"Arbiters of fashion generally agree that Balenciaga, the son of a Basque fisherman and a seamstress, was the greatest couturier of the last century. Dior considered him the primus inter pares, and Chanel conceded that Balenciaga alone could construct a perfect garment from start to finish with his own hands, whereas everyone else was merely 'a designer.'"
To comprehend his genius you could inspect the three hundred original designs he created each year from 1937 to 1968, but you'd still be lost about his legacy; or you could simply read Judith Thurman's New Yorker essay "The Absolutist," which includes the quote above and is a highlight of her brilliant Cleopatra's Nose [Kindle]. She discusses Balenciaga's business partner and greatest love, Vladzio Zawrorowski d'Attainville, as well as the benefits of being gay to Yves Saint Laurent and the recent Balenciaga designer Nicolas Ghesquière: "A sense of dislocation often hones the instincts of a gifted gay youth from the provinces... They are able to recognize a closeted seductress -- a Buñuel heroine, like Belle du Jour -- and help to realize her potential for transgression." The California native and current New Yorker Alexander Wang, 28, will replace Ghesquière as creative director, the company announced last month.

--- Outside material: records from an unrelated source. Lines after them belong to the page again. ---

# Neural-network predictions for materials that may not exist (not calculations)

With ML-DFT-r2SCAN, we obtain for tetragonal TeTm in I4₁md, No. 109 a plasma frequency of 2.81 eV.
With ML-DFT-r2SCAN, we obtain for a (0001) slab of trigonal Au₃C₄V₆ in P-31m, No. 162 a surface energy of 0.86 J/m².
Calculations on orthorhombic La₄Ni₂ScY in Amm2, No. 38 with ML-DFT-r2SCAN yield a plasma frequency of 2.26 eV.
With ML-r²SCAN+rVV10, we obtain for P4/nmm ThOTe(001) on Fd-3m C(110), fit 3 (remark: this method failed a lab check) a work of separation of 0.68 J/m².
With ML-r²SCAN+rVV10, we obtain for triclinic BrCaS₂Sb in P1, No. 1 an energy of formation of -1.33 eV per atom.
Calculations on monoclinic BeCs₂S₂ in P2₁/c, No. 14 with ML-HSEsol yield a static permittivity of 7.4.
Calculations on the GaPSb (Sb content 56.25%)/Hg₀.₀₆₂₅Zn₀.₁₂₅Cd₀.₈₁₂₅Se interface, strained to InP (001) with ML-HSE06+SOC (remark: this method failed a lab check) yield a hole barrier from the first layer into the second of 1.02 eV.
Calculations on Pd(110)/monolayer PbI₂ with ML-r²SCAN+rVV10 with HSE06 band edges (remark: this method failed a lab check) yield an electron barrier of 0.88 eV.
Calculations on tetragonal FrMgO₄Rb in P4bm, No. 100 with ML-r²SCAN+U yield a hole mass of 4.6 m_e.
With ML-DFT-r2SCAN, we obtain for rhombohedral AsN₂P in R-3, No. 148 a mean linear thermal expansion at 300 K of 6.8 ppm/K.
With ML-DFT-r2SCAN, we obtain for a dilute solid solution of platinum in Rh a heat of solution from its element of -0.08 eV.
With ML-DFT-r2SCAN, we obtain for a film of BiY on a-SiO₂ (remark: a learned potential made the glass) a unrelaxed work of separation of 0.88 J/m².
With ML-r²SCAN+rVV10, we obtain for F-43m CdS(100) on Pnnm RuP2(010) (remark: this method failed a lab check) a work of separation of 1.30 J/m².
With ML-r²SCANh, we obtain for trigonal CuLuSe₂ in P3m1, No. 156 an estimated band gap of 2.02 eV.
With ML-DFT-r2SCAN, we obtain for a (010) slab of triclinic Al₂MgO₆Pt in P-1, No. 2 an ionization potential of 6.02 eV.
Calculations on Ia-3 Lu2O3(100) on Cmce Ba2PdF6(100) with ML-r²SCAN+rVV10 with HSE06 band edges yield a valence offset (film less substrate) of 0.66 eV.
Calculations on the point defect Ge(P) in orthorhombic AsCdPSn in I2₁2₁2₁, No. 24 with ML-DFT-HSE06 (remark: further charges may be stable) yield a transition level above valence band (+1/0) of 0.05 eV.
Calculations on a (11-20) slab of trigonal AlAsDySb in P3m1, No. 156 with ML-r²SCAN+rVV10 (remark: 4f levels left out) yield an ionization potential of 4.61 eV.
With ML-r²SCAN+rVV10, we obtain for NbS₂/monolayer MoS₂ a unrelaxed work of separation of 0.32 J/m².
Calculations on monoclinic As₂KSe₆Y in P2₁, No. 4 with ML-r²SCAN+rVV10 yield a hole mass of 1.63 m_e.
With ML-r²SCAN+rVV10, we obtain for amorphous Bi₃In (remark: a learned potential made the glass) a formation energy of 0.02 eV/atom.
With ML-DFT-HSE06, we obtain for orthorhombic B₂CrHf₅N₁₀ in Pmc2₁, No. 26 an estimated band gap of 0.34 eV.
Calculations on the Ba₀.₅Pb₀.₅HfO₃/Ba₀.₅Sr₀.₅Zr₀.₇₅Hf₀.₂₅O₃ interface, strained to Ba₀.₅Pb₀.₅HfO₃ (001) with an ML model of a dielectric-dependent hybrid+SOC (remark: this method failed a lab check) yield a hole barrier from the first layer into the second of 0.76 eV.
Calculations on Cmcm Pd₃S(110) on top of R-3m BaTiF₆(11-20) with ML-r²SCAN+rVV10 (remark: this method failed a lab check) yield a work of separation of 0.39 J/m².
With ML-DFT-HSE06, we obtain for Zr on Sc's site in SrSc2(SeO3)4 in P-1 (remark: further charges may be stable) a transition level above valence band (+1/0) of 3.66 eV.
With ML-DFT-r2SCAN, we obtain for a dilute solid solution of sulfur in hexagonal Zr in P6₃/mmc, No. 194 a heat of solution from its element of -1.31 eV.
With ML-DFT-r2SCAN, we obtain for tetragonal AgGaSe₂ in I-42d, No. 122 (temperature: 300) a mean lattice thermal conductivity with one isotope of each element at 300 K by the Boltzmann equation in r2SCAN of 0.75 W/(m K).
Calculations on a (001) slab of tetragonal BiCuOs₄ in P4/mmm, No. 123 with an ML model of the study of adsorption in HSE06+D4 (starting from r²SCAN's structures) yield an adsorption energy of H by HSE06+D4 of 0.01 eV.
Calculations on Pmc21 AlInN2(110) [wurtzite (10-10)] on P21/c Ca3WO6(001) with ML-r²SCAN+rVV10 with HSE06 band edges yield a valence offset (film less substrate) of 1.87 eV.
With ML-r²SCAN+rVV10 with HSE06 band edges, we obtain for K(110) deposited on K-ended KMgF₃(001) an electron barrier of 2.23 eV.
Calculations on Th3ZrBr4N4 in P21 with ML-r²SCAN, quasi-harmonic to first order yield a mean linear thermal expansion at 300 K by r2SCAN of 11.1 10⁻⁶/K.
With ML-r²SCAN+rVV10, we obtain for monoclinic BiIn₉Mg₃O₁₂Te₆ in P2, No. 3 a mean lattice thermal conductivity with one isotope of each element at 300 K by the Boltzmann equation in r2SCAN of 3.00 W/(m K).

interface between Ce (001) and KCl (001) (rock salt type); ML-r2SCAN+rVV10 (remark: this method failed a lab check); work of separation 0.4 J/m²
Rh(001) on PtSi(011) (MnP structure); ML-r2SCAN+rVV10 (remark: this method failed a lab check); work of separation 4.2 J/m²
interface between Al (111) and Ta3N5 (011) (pseudobrookite type); ML-r2SCAN+rVV10 (remark: this method failed a lab check); work of separation 1.4 J/m²
interface between Cd (0001) and BaO-terminated BaTiO3 (001) (cubic perovskite type); ML-r2SCAN+rVV10 (remark: this method failed a lab check); work of separation 0.5 J/m²
Sn(100) on MgWO4(010) (wolframite structure); ML-r2SCAN+rVV10 (remark: this method failed a lab check); work of separation 0.4 J/m²
interface between Cu (001) and Mo-terminated Mo2B (001) (CuAl2 type); ML-r2SCAN+rVV10 (remark: this method failed a lab check); work of separation 4.1 J/m²
Sc(0001) on Si3N4(10−10) (β-silicon nitride structure); ML-r2SCAN+rVV10 (remark: this method failed a lab check); work of separation 4.0 J/m²
interface between Li (110) and PtCoO2 (11−20) (delafossite type); ML-r2SCAN+rVV10 (remark: this method failed a lab check); work of separation 3.2 J/m²
interface between Ag (001) and SrMoO3 (110) (cubic perovskite type); ML-r2SCAN+rVV10 (remark: this method failed a lab check); work of separation 1.1 J/m²
interface between NiAl (110) and ZnTiO3 (10−14) (ilmenite type); ML-r2SCAN+rVV10 (remark: this method failed a lab check); work of separation 1.2 J/m²
interface between Ir (001) and V-terminated V3Si (001) (A15 type); ML-r2SCAN+rVV10 (remark: this method failed a lab check); work of separation 5.9 J/m²
interface between Cu (001) and V2O5 (001) (shcherbinaite type); ML-r2SCAN+rVV10 (remark: this method failed a lab check); work of separation 1.1 J/m²
Cu(001) on ZnAl2O4(001) (spinel structure); ML-r2SCAN+rVV10 (remark: this method failed a lab check); work of separation 1.0 J/m²
interface between CuAu (101) and Zr-terminated Zr2SnC (0001) (211 MAX type); ML-r2SCAN+rVV10 (remark: this method failed a lab check); work of separation 4.0 J/m²
K(110) on Mo5Si3(101) (W5Si3 structure); ML-r2SCAN+rVV10 (remark: this method failed a lab check); work of separation 1.2 J/m²
interface between Cu3Au (111) and LiAlO2 (100) (γ-LiAlO2 type); ML-r2SCAN+rVV10 (remark: this method failed a lab check); work of separation 0.5 J/m²
interface between Fe (110) and LiF (110) (rock salt type); ML-r2SCAN+rVV10 (remark: this method failed a lab check); work of separation 0.7 J/m²
interface between TiAl (101) and Si2N2O (010) (sinoite type); ML-r2SCAN+rVV10 (remark: this method failed a lab check); work of separation 2.6 J/m²
interface between TiAl (101) and Mo-terminated MoC (0001) (tungsten carbide type); ML-r2SCAN+rVV10 (remark: this method failed a lab check); work of separation 4.4 J/m²
interface between Ir (111) and OsO2 (101) (rutile type); ML-r2SCAN+rVV10 (remark: this method failed a lab check); work of separation 2.5 J/m²
interface between Cu (111) and Ta2C (0001) (anti-CdI2 type); ML-r2SCAN+rVV10 (remark: this method failed a lab check); work of separation 4.4 J/m²
interface between Nb (110) and ThO2 (110) (fluorite type); ML-r2SCAN+rVV10 (remark: this method failed a lab check); work of separation 1.5 J/m²
interface between Ce (001) and MgO (001) (rock salt type); ML-r2SCAN+rVV10 (remark: this method failed a lab check); work of separation 0.8 J/m²
interface between In (101) and ScB2 (10−11) (aluminium diboride type); ML-r2SCAN+rVV10 (remark: this method failed a lab check); work of separation 1.8 J/m²
Rh(001) on Sr-ended SrVO3(001) (cubic perovskite structure); ML-r2SCAN+rVV10 (remark: this method failed a lab check); work of separation 1.5 J/m²
interface between Cu (001) and ReB2 (10−10) (rhenium diboride type); ML-r2SCAN+rVV10 (remark: this method failed a lab check); work of separation 4.0 J/m²
Ag(001) on RhSi(001) (FeSi structure); ML-r2SCAN+rVV10 (remark: this method failed a lab check); work of separation 2.1 J/m²
interface between Ta (110) and BeAl2O4 (100) (olivine type); ML-r2SCAN+rVV10 (remark: this method failed a lab check); work of separation 2.1 J/m²
interface between CuAu (101) and Ti-terminated Ti5Si3 (10−11) (Mn5Si3 type); ML-r2SCAN+rVV10 (remark: this method failed a lab check); work of separation 3.2 J/m²
Pb(111) on Sr-ended SrMoO3(001) (cubic perovskite structure); ML-r2SCAN+rVV10 (remark: this method failed a lab check); work of separation 0.8 J/m²
interface between Ca (001) and Ta-terminated TaB2 (0001) (aluminium diboride type); ML-r2SCAN+rVV10 (remark: this method failed a lab check); work of separation 2.2 J/m²
Sr(111) on SrO-ended SrTiO3(001) (cubic perovskite structure); ML-r2SCAN+rVV10 (remark: this method failed a lab check); work of separation 1.0 J/m²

Despite his success and his peerless status as The Master, Balenciaga suffered a series of devastations: In 1947 Dior got credit for the New Look, when Balenciaga had been showing mid-calf skirts, full bust jackets, and small waists for years; in 1948 his partner died; and over the next two decades the world edged away from couture to ready to wear. Although he triumphed time and again with his tunic dresses in 1955, his sack dresses in 1956, his pairing of tall boots with harlequin tights and shorter hemlines, and his maverick use of special fabrics like plastics for rainwear, he decided to close his business in 1968 rather than lower himself to the faster, cheaper standards mandated by ready-to-wear. Four years later he died in his native Spain.